- **Work request**
Print each record below word for word.

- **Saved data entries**
══════════════════════════════

Calculated properties

| Crystal | Space group | System | measured | Functional | V/N [Å³/atom] |
|---|---|---|---|---|---|
| silver manganese aluminum fluoride (Ag2MnAlF7) | Ima2, orthorhombic | - | - | PBE+U | 14 |
| Si11GeN16 | P1, triclinic | - | - | PBEsol | 11 |
| CaFCl | P4/nmm | -1.5% biaxial strain in the (001) plane | unstrained CaFCl (P4/nmm): volume = 17.23 Å³/atom (diffraction) | optB88-vdW | 17 |
| gallium aluminum phosphide (GaAlP2) | Cm, monoclinic | - | - | MACE-MPA-0 (machine-learned potential) | 21 |
| SnSi4C5 | P3m1, trigonal | external pressure of 3 GPa | - | PBE | 11 |
| barium tin titanium oxide (Ba2SnTiO6) | P4/mmm, tetragonal | ε_[100] = +1%, uniaxial | - | rigid-ion Morse (force field) | 13 |
| HfMn intermetallic | Pm-3m, cubic | - | - | MACE-MPA-0 (machine-learned potential) | 16 |
| cubic strontium stannate | Pm-3m, cubic | - | SrSnO3 (Pnma): volume = 13.07 Å³/atom (diffraction) | PW91 | 14 |
| yttrium barium copper oxide (YBa2Cu3O7) | Pmmm, orthorhombic | +1% (001) biaxial strain | unstrained YBa2Cu3O7 (Pmmm): volume = 13.25 Å³/atom (diffraction) | r2SCAN | 13 |
| NaCl-type cadmium telluride | - | +0.5% (001) biaxial strain | unstrained CdTe (F-43m): volume = 34.01 Å³/atom (diffraction) | PBEsol | 27 |
| Mg2Zn3O5 | Imm2 | +0.5% biaxial strain in the (010) plane | - | rigid-ion Morse (force field) | 12 |
| rock-salt titanium monocarbide | - | - | volume = 10.13 Å³/atom (diffraction) | PBE | 10 |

══════════════════════════════

- **The answer**
Calculated properties

| Crystal | Space group | System | measured | Functional | V/N [Å³/atom] |
|---|---|---|---|---|---|
| silver manganese aluminum fluoride (Ag2MnAlF7) | Ima2, orthorhombic | - | - | PBE+U | 14 |
| Si11GeN16 | P1, triclinic | - | - | PBEsol | 11 |
| CaFCl | P4/nmm | -1.5% biaxial strain in the (001) plane | unstrained CaFCl (P4/nmm): volume = 17.23 Å³/atom (diffraction) | optB88-vdW | 17 |
| gallium aluminum phosphide (GaAlP2) | Cm, monoclinic | - | - | MACE-MPA-0 (machine-learned potential) | 21 |
| SnSi4C5 | P3m1, trigonal | external pressure of 3 GPa | - | PBE | 11 |
| barium tin titanium oxide (Ba2SnTiO6) | P4/mmm, tetragonal | ε_[100] = +1%, uniaxial | - | rigid-ion Morse (force field) | 13 |
| HfMn intermetallic | Pm-3m, cubic | - | - | MACE-MPA-0 (machine-learned potential) | 16 |
| cubic strontium stannate | Pm-3m, cubic | - | SrSnO3 (Pnma): volume = 13.07 Å³/atom (diffraction) | PW91 | 14 |
| yttrium barium copper oxide (YBa2Cu3O7) | Pmmm, orthorhombic | +1% (001) biaxial strain | unstrained YBa2Cu3O7 (Pmmm): volume = 13.25 Å³/atom (diffraction) | r2SCAN | 13 |
| NaCl-type cadmium telluride | - | +0.5% (001) biaxial strain | unstrained CdTe (F-43m): volume = 34.01 Å³/atom (diffraction) | PBEsol | 27 |
| Mg2Zn3O5 | Imm2 | +0.5% biaxial strain in the (010) plane | - | rigid-ion Morse (force field) | 12 |
| rock-salt titanium monocarbide | - | - | volume = 10.13 Å³/atom (diffraction) | PBE | 10 |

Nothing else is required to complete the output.